__Task objective__: Look through the records below, and whenever a line contains "modulus", copy it.

__Input records__:
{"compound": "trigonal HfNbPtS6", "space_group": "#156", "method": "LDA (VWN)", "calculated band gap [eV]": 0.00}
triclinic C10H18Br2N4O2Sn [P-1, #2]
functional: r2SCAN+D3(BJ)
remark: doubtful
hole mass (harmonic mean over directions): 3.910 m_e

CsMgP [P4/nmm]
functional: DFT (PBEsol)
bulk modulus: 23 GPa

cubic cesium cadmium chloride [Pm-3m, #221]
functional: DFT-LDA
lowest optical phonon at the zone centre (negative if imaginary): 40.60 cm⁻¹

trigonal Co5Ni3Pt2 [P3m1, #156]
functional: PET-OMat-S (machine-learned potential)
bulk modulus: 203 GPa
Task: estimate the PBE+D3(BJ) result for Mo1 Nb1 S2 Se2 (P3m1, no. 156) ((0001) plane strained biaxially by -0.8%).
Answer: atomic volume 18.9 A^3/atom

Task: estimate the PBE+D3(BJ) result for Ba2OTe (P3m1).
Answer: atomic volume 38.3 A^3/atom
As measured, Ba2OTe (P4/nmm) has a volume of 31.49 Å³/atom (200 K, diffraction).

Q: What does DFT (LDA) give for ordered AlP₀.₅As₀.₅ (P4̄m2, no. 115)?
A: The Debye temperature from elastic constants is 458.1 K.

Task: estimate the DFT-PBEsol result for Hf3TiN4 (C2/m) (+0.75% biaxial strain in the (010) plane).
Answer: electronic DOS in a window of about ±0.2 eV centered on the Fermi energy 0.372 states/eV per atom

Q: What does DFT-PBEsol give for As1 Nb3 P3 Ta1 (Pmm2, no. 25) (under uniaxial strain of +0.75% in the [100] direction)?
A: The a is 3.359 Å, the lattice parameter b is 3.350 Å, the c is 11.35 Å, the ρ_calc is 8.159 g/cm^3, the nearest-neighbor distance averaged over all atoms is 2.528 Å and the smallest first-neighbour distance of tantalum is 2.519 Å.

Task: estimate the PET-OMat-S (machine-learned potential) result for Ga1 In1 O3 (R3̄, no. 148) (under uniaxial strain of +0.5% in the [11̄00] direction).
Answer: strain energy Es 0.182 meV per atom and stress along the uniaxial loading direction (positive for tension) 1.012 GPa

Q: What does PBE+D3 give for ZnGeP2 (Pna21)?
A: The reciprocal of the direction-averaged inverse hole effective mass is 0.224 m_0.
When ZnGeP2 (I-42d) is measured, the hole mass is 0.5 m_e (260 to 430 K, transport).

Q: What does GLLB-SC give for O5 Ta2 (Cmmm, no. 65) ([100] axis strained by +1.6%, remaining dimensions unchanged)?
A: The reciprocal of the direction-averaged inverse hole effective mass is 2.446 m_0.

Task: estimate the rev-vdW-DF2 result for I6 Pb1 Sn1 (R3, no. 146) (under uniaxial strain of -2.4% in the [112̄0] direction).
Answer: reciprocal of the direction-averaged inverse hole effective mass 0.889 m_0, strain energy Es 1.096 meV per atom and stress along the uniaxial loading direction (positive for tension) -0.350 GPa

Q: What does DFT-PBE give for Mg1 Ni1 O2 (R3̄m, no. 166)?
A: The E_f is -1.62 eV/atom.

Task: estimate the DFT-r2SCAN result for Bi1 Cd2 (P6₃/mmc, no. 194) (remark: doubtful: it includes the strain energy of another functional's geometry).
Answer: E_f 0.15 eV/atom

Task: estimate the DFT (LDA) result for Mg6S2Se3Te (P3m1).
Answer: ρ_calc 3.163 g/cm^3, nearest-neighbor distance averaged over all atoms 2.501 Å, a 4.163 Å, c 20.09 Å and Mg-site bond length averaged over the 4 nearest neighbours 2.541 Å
---
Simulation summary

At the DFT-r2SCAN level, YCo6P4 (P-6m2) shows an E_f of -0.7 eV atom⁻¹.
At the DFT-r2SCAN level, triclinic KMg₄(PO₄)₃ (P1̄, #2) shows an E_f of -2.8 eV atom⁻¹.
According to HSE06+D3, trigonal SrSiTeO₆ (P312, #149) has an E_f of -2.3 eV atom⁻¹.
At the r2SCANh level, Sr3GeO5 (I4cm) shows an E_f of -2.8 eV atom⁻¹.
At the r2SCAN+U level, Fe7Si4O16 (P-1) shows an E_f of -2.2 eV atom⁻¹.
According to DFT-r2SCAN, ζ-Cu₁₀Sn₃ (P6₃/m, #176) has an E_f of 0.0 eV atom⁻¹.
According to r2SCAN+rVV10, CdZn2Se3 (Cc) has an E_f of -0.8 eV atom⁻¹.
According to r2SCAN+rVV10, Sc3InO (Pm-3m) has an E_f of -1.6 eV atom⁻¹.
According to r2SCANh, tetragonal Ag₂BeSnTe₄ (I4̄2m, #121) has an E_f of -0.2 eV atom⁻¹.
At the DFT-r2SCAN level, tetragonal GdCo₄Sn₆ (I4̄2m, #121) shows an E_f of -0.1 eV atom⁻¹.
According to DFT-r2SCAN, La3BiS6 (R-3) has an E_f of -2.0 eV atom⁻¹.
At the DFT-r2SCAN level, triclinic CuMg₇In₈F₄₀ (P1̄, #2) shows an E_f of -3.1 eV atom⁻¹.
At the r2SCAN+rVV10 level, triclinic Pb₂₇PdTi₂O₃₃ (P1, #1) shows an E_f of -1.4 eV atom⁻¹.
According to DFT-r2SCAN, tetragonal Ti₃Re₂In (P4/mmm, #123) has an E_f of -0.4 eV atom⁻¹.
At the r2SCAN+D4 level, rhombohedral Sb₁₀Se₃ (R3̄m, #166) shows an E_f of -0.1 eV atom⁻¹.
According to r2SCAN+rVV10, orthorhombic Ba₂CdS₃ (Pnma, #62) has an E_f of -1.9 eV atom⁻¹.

__Exercise solution__:
bulk modulus: 23 GPa
bulk modulus: 203 GPa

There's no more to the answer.